Akismet and Spam comments

By Shamus
on Feb 4, 2007
Filed under:
Notices

Ok, htAkismet is now enabled. So if you can’t read this you’ll know why. Er, waitasecond

Background: There are two programs we’re working with here: Akismet examines posted comments, and if they meet some secret criteria then it flags them as spam and holds them for me to moderate later. htAkismet looks at the IPs of these flagged comments, and bans some of them. Sometimes.

htAkismet is a little vague on how it works, but the docs hint that an IP address must spam me more than once before it gets banned. Still, for people with dynamic IP’s or who share an IP, this might eventually become a problem. Worse, the ban is done by adding the offending IPs to the .htaccess file, and I don’t see any way of un-banning IPs once they get banned. (I’m not going to decend into madeness and edit that sucker myself.)

Akismet has a habit of “picking on” certain readers for no reason I’ve been able to discern, and flagging their comments as spam no matter how many times I approve their comments. Now add to this the fact that htAkismet will look for repeat offenders and ban them. I’m seeing the opportunity for emergent stupidity here, with the added bonus that once it screws up I’ll have no way of knowing. And if I do find out, I have no easy way of fixing it.
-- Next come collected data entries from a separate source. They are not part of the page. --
Relaxed structures from a DFT study of these cases:
- N in place of one Cu atom 1.0 Å below the Al-terminated θ-CuAl2(001) surface
- N in place of one Cu atom 3.5 Å below the Al-terminated θ-CuAl2(001) surface

They can include metastable forms, forms that only their symmetry keeps from distorting, and reference structures, such as a clean host or a free molecule. Many lattices were held, and may come from another functional. Learned potentials proposed many of the starting structures, and made any amorphous part.

A slab (48 Al, 19 Cu and 1 N atoms), relaxed in rev-vdW-DF2 with the first 24 atoms held:
68
Lattice="8.5418 0 0 0 8.5418 0 0 0 25.7" pbc="T T F"
Al 2.135 0.783 5.5
Al 5.054 2.135 5.5
Al 7.758 2.135 5.5
Al 2.135 3.488 5.5
Al 6.406 5.054 5.5
Al 0.783 6.406 5.5
Al 3.488 6.406 5.5
Al 6.406 7.758 5.5
Cu 0 0 6.717
Cu 4.271 0 6.717
Cu 0 4.271 6.717
Cu 4.271 4.271 6.717
Al 6.406 0.783 7.934
Al 0.783 2.135 7.934
Al 3.488 2.135 7.934
Al 6.406 3.488 7.934
Al 2.135 5.054 7.934
Al 5.054 6.406 7.934
Al 7.758 6.406 7.934
Al 2.135 7.758 7.934
Cu 0 0 9.15
Cu 4.271 0 9.15
Cu 0 4.271 9.15
Cu 4.271 4.271 9.15
Al 7.766 2.137 10.341
Al 2.134 3.497 10.342
Al 6.406 5.046 10.342
Al 0.774 6.406 10.342
Al 2.136 0.78 10.364
Al 5.049 2.134 10.365
Al 3.491 6.409 10.364
Al 6.403 7.763 10.365
Cu 8.54 0.002 11.549
Cu 4.269 4.273 11.549
Cu 4.269 0.001 11.574
Cu 8.54 4.272 11.557
Al 0.788 2.136 12.736
Al 6.402 3.482 12.735
Al 2.134 5.063 12.736
Al 7.749 6.41 12.735
Al 6.395 0.775 12.771
Al 3.495 2.128 12.772
Al 5.042 6.417 12.772
Al 2.142 7.771 12.771
Cu 4.268 0.003 14.017
Cu 8.538 0.004 13.976
Cu 4.267 4.273 13.977
Cu 8.538 4.274 14.009
Al 7.684 2.142 15.019
Al 2.128 3.423 15.02
Al 6.405 5.124 15.02
Al 0.845 6.408 15.02
Al 2.13 0.678 15.207
Al 4.94 2.14 15.211
Al 3.59 6.409 15.208
Al 6.404 7.869 15.209
Cu 8.537 0.003 16.508
Cu 4.263 4.274 16.51
Cu 4.268 0.003 16.653
Al 6.455 1.113 17.412
Al 3.155 2.188 17.414
Al 5.374 6.357 17.412
Al 2.08 7.438 17.413
Al 0.518 2.404 17.453
Al 6.663 3.752 17.456
Al 1.867 4.801 17.452
Al 8.012 6.15 17.455
N 8.537 4.277 17.782

A slab (48 Al, 19 Cu and 1 N atoms), relaxed in rev-vdW-DF2 with the first 24 atoms held:
68
Lattice="8.5418 0 0 0 8.5418 0 0 0 25.7" pbc="T T F"
Al 2.135 0.783 5.5
Al 5.054 2.135 5.5
Al 7.758 2.135 5.5
Al 2.135 3.488 5.5
Al 6.406 5.054 5.5
Al 0.783 6.406 5.5
Al 3.488 6.406 5.5
Al 6.406 7.758 5.5
Cu 0 0 6.717
Cu 4.271 0 6.717
Cu 0 4.271 6.717
Cu 4.271 4.271 6.717
Al 6.406 0.783 7.934
Al 0.783 2.135 7.934
Al 3.488 2.135 7.934
Al 6.406 3.488 7.934
Al 2.135 5.054 7.934
Al 5.054 6.406 7.934
Al 7.758 6.406 7.934
Al 2.135 7.758 7.934
Cu 0 0 9.15
Cu 4.271 0 9.15
Cu 0 4.271 9.15
Cu 4.271 4.271 9.15
Al 2.13 0.782 10.345
Al 7.779 2.142 10.343
Al 0.782 6.405 10.346
Al 6.407 7.757 10.348
Al 5.053 2.139 10.355
Al 2.13 3.495 10.354
Al 6.412 5.036 10.354
Al 3.486 6.404 10.356
Cu 4.266 0.011 11.55
Cu 8.534 8.538 11.546
Cu 0.01 4.275 11.594
Cu 4.261 4.263 11.556
Al 6.399 0.81 12.739
Al 5.083 6.403 12.729
Al 2.13 7.746 12.734
Al 0.781 2.148 12.77
Al 3.475 2.148 12.793
Al 6.409 3.506 12.766
Al 2.123 5.038 12.807
Al 7.794 6.395 12.785
Cu 4.264 0.01 13.951
Cu 4.259 4.278 13.991
Cu 0.007 8.532 13.959
Cu 0.007 4.292 14.099
Al 7.655 2.151 15.041
Al 3.505 6.423 15.026
Al 2.106 0.834 15.073
Al 6.395 5.066 15.082
Al 6.394 7.806 15.084
Al 4.962 2.14 15.189
Al 0.759 6.463 15.231
Al 2.137 3.626 15.28
Cu 8.448 0.186 16.412
Cu 4.117 8.463 16.464
Cu 4.336 4.332 16.574
Al 2.483 5.822 17.444
Al 5.605 6.403 17.358
Al 3.392 2.191 17.477
Al 0.649 2.357 17.476
Al 8.203 5.417 17.517
Al 6.259 0.554 17.562
Al 6.26 3.162 17.657
Al 1.931 8.415 17.742
N 8.004 3.66 18.008

A slab (48 Al, 19 Cu and 1 N atoms), relaxed in rev-vdW-DF2 with the first 24 atoms held:
68
Lattice="8.5418 0 0 0 8.5418 0 0 0 25.7" pbc="T T F"
Al 2.135 0.783 5.5
Al 5.054 2.135 5.5
Al 7.758 2.135 5.5
Al 2.135 3.488 5.5
Al 6.406 5.054 5.5
Al 0.783 6.406 5.5
Al 3.488 6.406 5.5
Al 6.406 7.758 5.5
Cu 0 0 6.717
Cu 4.271 0 6.717
Cu 0 4.271 6.717
Cu 4.271 4.271 6.717
Al 6.406 0.783 7.934
Al 0.783 2.135 7.934
Al 3.488 2.135 7.934
Al 6.406 3.488 7.934
Al 2.135 5.054 7.934
Al 5.054 6.406 7.934
Al 7.758 6.406 7.934
Al 2.135 7.758 7.934
Cu 0 0 9.15
Cu 4.271 0 9.15
Cu 0 4.271 9.15
Cu 4.271 4.271 9.15
Al 2.128 0.773 10.348
Al 7.761 2.137 10.347
Al 2.124 3.481 10.342
Al 6.403 5.046 10.346
Al 6.401 7.769 10.348
Al 5.05 2.131 10.352
Al 0.751 6.404 10.352
Al 3.484 6.408 10.351
Cu 4.253 4.26 11.538
Cu 8.515 4.271 11.588
Cu 4.253 8.54 11.574
Cu 8.517 8.54 11.575
Al 6.363 3.469 12.727
Al 2.099 5.097 12.71
Al 6.367 0.743 12.751
Al 0.75 2.126 12.773
Al 3.472 2.123 12.772
Al 5.058 6.402 12.754
Al 7.732 6.388 12.802
Al 2.113 7.786 12.766
Cu 4.246 0.007 14.033
Cu 4.233 4.253 13.957
Cu 8.506 8.513 14.013
Cu 8.477 4.254 14.07
Al 2.11 3.399 14.919
Al 3.395 6.376 14.946
Al 7.378 2.14 14.973
Al 6.293 4.989 15.137
Al 2.053 0.639 15.235
Al 0.662 6.382 15.247
Al 6.36 7.728 15.17
Al 4.637 2.12 15.386
Cu 8.36 0.38 16.435
Cu 4.066 4.377 16.584
Cu 4.002 8.276 16.597
Al 0.143 3.934 16.776
N 0.608 5.744 17.095
Al 2.524 2.543 17.411
Al 6.176 3.266 17.449
Al 6.099 0.651 17.544
Al 2.463 6.135 17.469
Al 5.406 6.328 17.461
Al 7.969 6.992 17.849
Al 1.807 0.129 18.012

A slab (48 Al, 19 Cu and 1 N atoms), relaxed in rev-vdW-DF2 with the first 24 atoms held:
68
Lattice="8.5418 0 0 0 8.5418 0 0 0 25.7" pbc="T T F"
Al 2.135 0.783 5.5
Al 5.054 2.135 5.5
Al 7.758 2.135 5.5
Al 2.135 3.488 5.5
Al 6.406 5.054 5.5
Al 0.783 6.406 5.5
Al 3.488 6.406 5.5
Al 6.406 7.758 5.5
Cu 0 0 6.717
Cu 4.271 0 6.717
Cu 0 4.271 6.717
Cu 4.271 4.271 6.717
Al 6.406 0.783 7.934
Al 0.783 2.135 7.934
Al 3.488 2.135 7.934
Al 6.406 3.488 7.934
Al 2.135 5.054 7.934
Al 5.054 6.406 7.934
Al 7.758 6.406 7.934
Al 2.135 7.758 7.934
Cu 0 0 9.15
Cu 4.271 0 9.15
Cu 0 4.271 9.15
Cu 4.271 4.271 9.15
Al 2.132 0.808 10.34
Al 2.139 3.462 10.339
Al 5.057 2.125 10.383
Al 7.771 2.122 10.363
Al 6.402 5.093 10.373
Al 0.782 6.407 10.356
Al 3.504 6.406 10.372
Al 6.404 7.81 10.386
Cu 0.017 0.008 11.604
Cu 4.254 0.034 11.599
Cu 4.305 4.245 11.562
Cu 8.512 4.254 11.551
Al 2.115 7.721 12.573
Al 2.139 4.884 12.668
Al 7.691 6.459 12.694
Al 6.549 0.821 12.77
Al 0.719 2.111 12.817
Al 3.485 2.162 12.823
Al 6.404 3.573 12.803
Al 5.022 6.472 12.771
Cu 4.526 0.206 14.043
Cu 0.032 4.4 13.979
Cu 4.221 4.417 14.025
N 1.984 7.489 14.428
Al 6.412 5.184 15.139
Al 0.451 6.667 15.145
Al 2.101 0.751 15.195
Al 7.775 2.239 15.186
Al 5.027 2.343 15.243
Al 2.128 3.584 15.208
Al 3.55 6.64 15.181
Al 6.512 7.916 15.234
Cu 0.043 4.454 16.455
Cu 4.183 4.527 16.544
Cu 4.269 0.111 16.605
Cu 8.477 0.208 16.584
Al 6.355 1.132 17.475
Al 0.808 2.316 17.471
Al 3.449 2.306 17.511
Al 6.398 3.754 17.496
Al 5.392 6.55 17.453
Al 2.089 5.229 17.659
Al 8.099 6.565 17.742
Al 2.07 8.067 17.711

A slab (48 Al, 19 Cu and 1 N atoms), relaxed in rev-vdW-DF2 with the first 24 atoms held:
68
Lattice="8.5418 0 0 0 8.5418 0 0 0 25.7" pbc="T T F"
Al 2.135 0.783 5.5
Al 5.054 2.135 5.5
Al 7.758 2.135 5.5
Al 2.135 3.488 5.5
Al 6.406 5.054 5.5
Al 0.783 6.406 5.5
Al 3.488 6.406 5.5
Al 6.406 7.758 5.5
Cu 0 0 6.717
Cu 4.271 0 6.717
Cu 0 4.271 6.717
Cu 4.271 4.271 6.717
Al 6.406 0.783 7.934
Al 0.783 2.135 7.934
Al 3.488 2.135 7.934
Al 6.406 3.488 7.934
Al 2.135 5.054 7.934
Al 5.054 6.406 7.934
Al 7.758 6.406 7.934
Al 2.135 7.758 7.934
Cu 0 0 9.15
Cu 4.271 0 9.15
Cu 0 4.271 9.15
Cu 4.271 4.271 9.15
Al 6.411 5.076 10.342
Al 6.416 7.732 10.342
Al 2.138 0.724 10.388
Al 5.048 2.132 10.367
Al 7.768 2.136 10.363
Al 2.134 3.444 10.371
Al 0.772 6.42 10.371
Al 3.483 6.412 10.379
Cu 0.037 4.289 11.562
Cu 4.24 4.288 11.553
Cu 4.292 8.5 11.594
Cu 8.524 8.531 11.601
Al 6.436 0.81 12.591
Al 0.849 2.079 12.705
Al 6.423 3.641 12.665
Al 3.521 2.062 12.757
Al 2.139 4.967 12.81
Al 5.085 6.371 12.804
Al 7.848 6.422 12.841
Al 1.97 7.732 12.801
Cu 4.341 4.122 13.987
Cu 8.534 4.118 14.019
Cu 4.028 8.321 14.014
N 6.592 1.017 14.454
Al 4.999 1.882 15.126
Al 8.102 1.861 15.192
Al 2.164 3.325 15.153
Al 6.446 4.94 15.213
Al 3.485 6.182 15.214
Al 0.73 6.303 15.229
Al 6.484 7.765 15.226
Al 2.077 0.588 15.298
Cu 4.376 4.03 16.461
Cu 8.5 4.046 16.528
Cu 4.275 8.336 16.535
Cu 0.068 8.359 16.709
Al 2.188 4.731 17.51
Al 5.065 6.196 17.5
Al 7.705 6.209 17.52
Al 2.189 7.356 17.5
Al 3.647 1.945 17.592
Al 0.948 1.985 17.576
Al 6.402 0.471 17.733
Al 6.418 3.256 17.664

A slab (48 Al, 19 Cu and 1 N atoms), relaxed in rev-vdW-DF2 with the first 24 atoms held:
68
Lattice="8.5418 0 0 0 8.5418 0 0 0 25.7" pbc="T T F"
Al 2.135 0.783 5.5
Al 5.054 2.135 5.5
Al 7.758 2.135 5.5
Al 2.135 3.488 5.5
Al 6.406 5.054 5.5
Al 0.783 6.406 5.5
Al 3.488 6.406 5.5
Al 6.406 7.758 5.5
Cu 0 0 6.717
Cu 4.271 0 6.717
Cu 0 4.271 6.717
Cu 4.271 4.271 6.717
Al 6.406 0.783 7.934
Al 0.783 2.135 7.934
Al 3.488 2.135 7.934
Al 6.406 3.488 7.934
Al 2.135 5.054 7.934
Al 5.054 6.406 7.934
Al 7.758 6.406 7.934
Al 2.135 7.758 7.934
Cu 0 0 9.15
Cu 4.271 0 9.15
Cu 0 4.271 9.15
Cu 4.271 4.271 9.15
Al 2.137 0.766 10.293
Al 5.057 2.147 10.38
Al 7.789 2.153 10.358
Al 2.134 3.464 10.353
Al 6.411 5.052 10.404
Al 0.77 6.427 10.376
Al 3.497 6.424 10.383
Al 6.403 7.773 10.362
Cu 4.3 0.024 11.575
Cu 8.507 0.008 11.56
Cu 0.043 4.311 11.604
Cu 4.231 4.28 11.597
Al 6.492 0.867 12.745
Al 0.478 2.146 12.845
Al 3.6 2.153 12.832
Al 2.143 5.175 12.804
Al 5.078 6.436 12.751
Al 7.862 6.517 12.811
Al 2.108 8.065 12.835
Al 6.421 3.637 12.858
N 2.021 1.345 13.538
Cu 4.548 0.013 14.028
Cu 0.051 4.376 14.077
Cu 4.256 4.372 14.063
Al 6.656 7.89 15.126
Al 5.055 2.278 15.243
Al 0.793 6.599 15.185
Al 3.514 6.568 15.206
Al 7.727 2.28 15.276
Al 6.435 5.168 15.288
Al 2.167 1.1 15.384
Al 2.166 3.855 15.378
Cu 0.073 0.209 16.408
Cu 4.254 0.188 16.469
Cu 4.332 4.504 16.64
Cu 8.526 4.467 16.626
Al 5.202 6.67 17.447
Al 6.44 0.792 17.503
Al 0.853 2.325 17.516
Al 3.485 2.35 17.542
Al 6.406 3.434 17.516
Al 7.837 6.67 17.521
Al 2.134 7.919 17.462
Al 2.151 5.312 17.621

I’m less and less keen on this idea.

Still, I’m hoping that if htAkismet can cut down on the volume of crap I have to sort, then I can deal with the remaining stuff by manually reviewing flagged comments. I did this for months, and only stopped once the volume overwhelmed me.

Also: My spam trap has about 2,500 comments in it. Before I enabled htAkismet I plowed through several pages of them and rescued a half dozen legit comments, so if you see comments showing up in the middle of long threads, you’ll know why.

Enjoyed this post? Please share!


is a programmer, an author, and nearly a composer. He works on this site full time. If you’d like to support him, you can do so via Patreon or PayPal.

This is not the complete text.